Thanks, that cleared it up. Is it generally better to use itemgetter, attrgetter, etc, or are using lambda functions OK to use? They both seem fairly compact in the context of sorting, but I'm a newbie so maybe there are other uses where itemgetter is far superior.
@jktstance: personally I don't think there's much in it, but some people strongly dislike lambdas and argue that there's no need for them in the language in the first place. I generally wouldn't import operator just for a single use of itemgetter, but if I'm using operator anyway then I figure it's worth it. In some cases you might also want to compare the performance of the two and pick the faster.
2

You need to call the return value of itemgetter() again, not pass in the list as the second argument. Example -

itemgetter(1)(student_tuples[0])

As can be seen from the documentation -

operator.itemgetter(*items)

Return a callable object that fetches item from its operand using the operand’s __getitem__() method.

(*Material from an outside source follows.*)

Simulation summary

At the ωB97M-V//ωB97X-D3(BJ) level, the gas-phase dissociation TaCl2(OMe)⁺ → TaCl(OMe)⁺ + Cl (remark: not checked against measurements) shows a dissociation energy at 0 K of 5.03 eV.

itemgetter() returns a function, which you can again call passing in the actual iterable, to get the value from that particular index in that iterable.

When you pass in multiple values to itemgetter() , it still returns a function, and calling that function would try to get the elements from the iterable using the index you passed in to itemgetter() initially as a tuple. Example -

>>> l =[1,2,3,4,5]
>>> operator.itemgetter(1,2,4)(l)
(2, 3, 5)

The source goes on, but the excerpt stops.